The architecture of the lithospheric mantle controlled the emplacement of the Central Atlantic Magmatic Province

Large Igneous Provinces (LIPs) represent exceptionally brief (<1 Ma) voluminous magmatic events that punctuate Earth history, frequently leading to continental break-up, global climate changes and, eventually, mass extinctions. Most LIPs emplaced in continental settings are located near cratons, begging the question of a potential control of thick lithosphere on mantle melting dynamics. In this study we discuss the case of the Central Atlantic Magmatic Province (CAMP), emplaced in the vicinity of the thick lithospheric keels of the Precambrian cratons forming the central portion of Pangea prior to the opening of the Central Atlantic Ocean.
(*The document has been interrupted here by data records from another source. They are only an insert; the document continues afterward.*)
{"compound": "La₂NiPdZn", "space_group": "No. 8", "method": "HSE06 hybrid DFT", "density of states within about 0.4 eV of the Fermi energy [states/eV per atom]": 0.563, "formation energy referenced to the Immm phases of La₂Ni₂Zn and La₂Pd₂Zn [meV/atom]": 5.439}
{"compound": "Rb₂Li₄Ac₂BiSb₃", "space_group": "No. 8", "method": "DFT (PBEsol)", "remark": "doubtful", "static dielectric constant": 19.5}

DFT results

We ran DFT (r2SCAN) on a (001)-oriented orthorhombic NdNi4Si surface (Cmmm) (top layer Ni2Si, then NdNi2 and, on the other side, top layer NdNi2, then Ni2Si) and found that its mean surface energy γ is 2.03 J/m^2 and its mean tensile surface stress averaged over in-plane directions is 2.2 N/m.

We ran hybrid DFT (HSE06) on monoclinic GaAl2Te3 (C2/m) and found that its calculated monolayer energy gap is 2.26 eV.

When an antimony-on-tellurium substitution (Sb_Te) in tetragonal Be5Te3Se2 (I-4m2) (site 2c at 0 0.5 0.25) is calculated with hybrid DFT (HSE06) (remark: further charges may be stable), the (0/−) defect level above the top of the valence band is 0.62 eV and the (0/−) defect level below the bottom of the conduction band is 2.03 eV.

We ran DFT (r2SCAN) on a (001)-oriented orthorhombic Mg3ZnO4 surface (Pmmm) (top layer a half layer of ZnO, then MgO) and found that its depth of empty surface states below the conduction band minimum is 0.84 eV and its half the trace of the surface stress tensor (tensile positive) is 1.5 N/m.

When the (01-12) surface of Sr3(AsO4)2 (R-3m) (ending in O over Sr, O and As) is calculated with DFT (r2SCAN), the mean surface energy γ is 0.86 J/m^2, the occupied surface-state energy relative to the VBM is 0.74 eV and the mean tensile surface stress averaged over in-plane directions is 1.1 N/m.

We ran hybrid DFT (HSE06) on an indium-on-cadmium substitution (In_Cd) in orthorhombic HgCd2Te3 (Cmc21) and found that its (+/0) defect level above the top of the valence band is 1.06 eV and its (+/0) defect level below the bottom of the conduction band is 0.00 eV.

We ran r2SCAN+rVV10 with HSE06 band edges on a fluorine-on-iodine substitution (F_I) in rhombohedral Re6Se7I4 (R3c) (site 18b at 0.07 0.4 0.95) and found that its (0/−) defect level above the top of the valence band is 2.17 eV and its (0/−) defect level below the bottom of the conduction band is 0.33 eV.

We ran DFT (r2SCAN) on a (110)-oriented half-Heusler LiAlSi surface (top layer LiAlSi, then LiAlSi) and found that its depth of empty surface states below the conduction band minimum is 0.20 eV and its half the trace of the surface stress tensor (tensile positive) is 0.4 N/m.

Calculated properties

Task: estimate the PBEsol+SOC result for GaZnMn4C2 in P-6m2, #187.
Answer: density of states within about 0.2 eV of the Fermi level 0.599 states/eV per atom, largest spin moment on one atom 2.214 μB and largest orbital moment on one atom, in size 0.019 μB

Q: What does HSE06 give for Ni6CoW in Fmmm, #69 (remark: doubtful)?
A: The energy of formation is 0.0 eV/atom.

Q: What does GW (G₀W₀@r2SCAN) give for Zn6BeSe7 in R3m, #160?
A: The computed band gap is 2.8 eV.

Task: estimate the HSE06 result for Be2Zn3SSe4 in I-4m2.
Answer: computed smallest direct gap 3.097 eV

Q: What does MACE-MPA-0 (machine-learned potential) give for Ga2S3 in Cm, #8 (-0.8% axial strain in the [001] direction)?
A: The energy relative to the unstrained cell is 0.173 meV/atom and the uniaxial stress, positive in tension is -0.278 GPa.

Q: What does r2SCAN give for HgCu2GeSe3Te in Cm, #8?
A: The energy of formation is -0.3 eV/atom.

Task: estimate the HSE06 result for Pb5S2SeTe2 in R-3m, #166.
Answer: computed band gap 0.9 eV

Task: estimate the optPBE-vdW result for IrRu2Ti3 in I4/mmm, #139 ((001)-plane biaxial strain: -1.2%).
Answer: computed band gap 0.0 eV

Task: estimate the HSE06+D3 result for monoclinic benzene (C6H6) (+3% biaxial (001) strain at constant perpendicular cell length).
Answer: computed smallest direct gap 5.506 eV, energy relative to the unstrained cell 0.182 meV/atom and mean in-plane stress, positive in tension 0.455 GPa

Task: estimate the r2SCAN result for Ga2V6C in I4/mmm, #139 ((100)-plane biaxial strain: +1.5%).
Answer: lattice constant c 7.046 Å, density 6.588 g/cm³, mean distance to the nearest neighbour 2.161 Å, shortest distance from C to its first shell of neighbours 1.984 Å and longest distance from C to its first shell of neighbours 2.037 Å

Task: estimate the r2SCAN result for SnGe in F-43m, #216 (remark: without LO-TO splitting).
Answer: top optical phonon 237 cm-1

Q: What does r2SCAN+D3(BJ) give for VTiHfTe6 in P3m1, #156 ((0001)-plane biaxial strain: +0.8%)?
A: The net moment is 0.1 μB/atom.

Task: estimate the rVV10 result for C6H10S6 in C2 (at 6 GPa).
Answer: hole mass (harmonic mean over directions) 2.502 m_e

Q: What does PBEsol+DMFT give for AlTaTi2 in P4/mmm, #123?
A: The largest lasting moment of a d shell in the paramagnet is 0.133 μB, the largest instantaneous moment of a d shell is 1.637 μB and the mass enhancement of the quasiparticles is 1.122.

Q: What does HSE06 give for Pd6Mg2B in Fm-3m, #225 (remark: doubtful: it includes the strain energy of another functional's geometry)?
A: The energy of formation is -0.8 eV/atom.

Task: estimate the SevenNet-l3i5 (machine-learned potential) result for HgCu2SiS4 in Pmn21, #31.
Answer: energy of formation -0.4 eV/atom

Q: What does HSE06 give for RuPtNi4Si6 in Pmm2?
A: The energy of formation is -0.6 eV/atom.

Q: What does SevenNet-0 (machine-learned potential) give for Al2MnV in P4/mmm, #123 (remark: without LO-TO splitting)?
A: The top optical phonon is 301 cm-1.

Q: What does PET-OMat-S (machine-learned potential) give for Ga4ZnAu3Sr2 in P-4m2, #115?
A: The elastic constant C44 is 4.46 GPa, the Poisson's ratio (Hill average) is 0.420, the longitudinal speed of sound in a polycrystal is 2.915 km/s, the transverse speed of sound in a polycrystal is 1.081 km/s and the elastic Debye temperature is 130.6 K.

Task: estimate the PBEsol result for Fe2MoTiAs4 in Pm, #6.
Answer: computed band gap 0.0 eV

Task: estimate the PBEsol result for Fe3PuB2 in P6/mmm, #191 (remark: doubtful).
Answer: density 11.48 g/cm³, mean distance to the nearest neighbour 2.151 Å, lattice constant a 5.101 Å, lattice constant c 2.781 Å and mean distance from the Fe site to its 4 nearest neighbours 2.025 Å

Q: What does PBEsol give for alpha-cristobalite SiO2 in P41212?
A: The bulk modulus is 13 GPa.
When SiO2 (P41212) is measured, the bulk modulus is 16.4 GPa (α-cristobalite, 298 K, adiabatic, Voigt-Reuss-Hill average).

Task: estimate the r2SCAN result for NiMnFe2 in Fm-3m, #225 (in the Fe2MnPt lattice).
Answer: computed band gap 0.0 eV

Q: What does r2SCAN give for Cr2Zn2CoNi in Amm2?
A: The density of states within about 0.2 eV of the Fermi level is 0.460 states/eV per atom.

Task: estimate the r2SCAN+rVV10 result for SnZrSe2Te2 in P-3m1, #164.
Answer: volume 29 Å³/atom

Task: estimate the r2SCAN result for Sn2Ag2SiGeSe8 in C2, #5.
Answer: lattice constant a 8.866 Å, lattice constant b 10.54 Å, lattice constant c 8.840 Å, density 4.768 g/cm³, mean distance to the nearest neighbour 2.427 Å and β of the conventional cell 90.11 °

Task: estimate the HSE06 result for YNbSe4 in I41/a (at 2 GPa).
Answer: computed band gap 1.1 eV

Q: What does r2SCAN give for Ta2MoHfSi4 in Pmmm, #47?
A: The volume is 16 Å³/atom.

Q: What does r2SCAN+D3(BJ) give for W3TaSe8 in Imm2, #44?
A: The density of states within about 0.4 eV of the Fermi level is 0.254 states/eV per atom.

Task: estimate the r2SCAN result for RuMnLaP2 in C2, #5.
Answer: density 7.026 g/cm³, mean distance to the nearest neighbour 2.412 Å, lattice constant a 5.645 Å, lattice constant b 16.95 Å, lattice constant c 5.992 Å and β of the conventional cell 118.0 °

Task: estimate the MACE-MPA-0 (machine-learned potential) result for GaIn3As2Sb2 in Pm, #6.
Answer: bulk modulus 45 GPa

Q: What does PET-OMAD-S+D3(BJ) (machine-learned potential) give for Ga3In5Te8 in P3m1, #156 (remark: without LO-TO splitting)?
A: The top optical phonon is 277 cm-1.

In particular, we focus on CAMP magmas of the Prevalent group, ubiquitous all over the province, and of the Tiourjdal and High-Ti groups, emplaced (respectively) at the edges of the Reguibat and Leo-Man shields in north-western Africa, and the Amazonian and São Luis cratons in South America. As imaged by recent tomographic studies, there is a strong spatial correlation between most CAMP outcrops at surface and the edges of the thick cratonic keels. Geochemical modelling of trace element and isotopic compositions of CAMP basalts suggests a derivation by partial melting of a Depleted MORB Mantle (DMM) source enriched by recycled continental crust (1-4%) beneath a lithosphere of ca. 80 km. Melting under a significantly thicker lithosphere (>110 km) cannot produce magmas with chemical compositions similar to those of CAMP basalts. Therefore, our results suggest that CAMP magmatism was produced by asthenospheric upwelling along the deep cratonic keels and subsequent decompression-induced partial melting in correspondence with thinner lithosphere. Afterwards, lateral transport of magma along dykes or sills led to the formation of shallow intrusions and lava flows at considerable distances from the source region, possibly straddling the edges of the cratonic lithosphere at depth. Overall, the variations of the lithospheric thickness (i.e., the presence of stable thick cratonic keels juxtaposed to relatively thinner lithosphere) appear to play a primary role for localizing mantle upwelling and partial melting during large-scale magmatic events like the CAMP.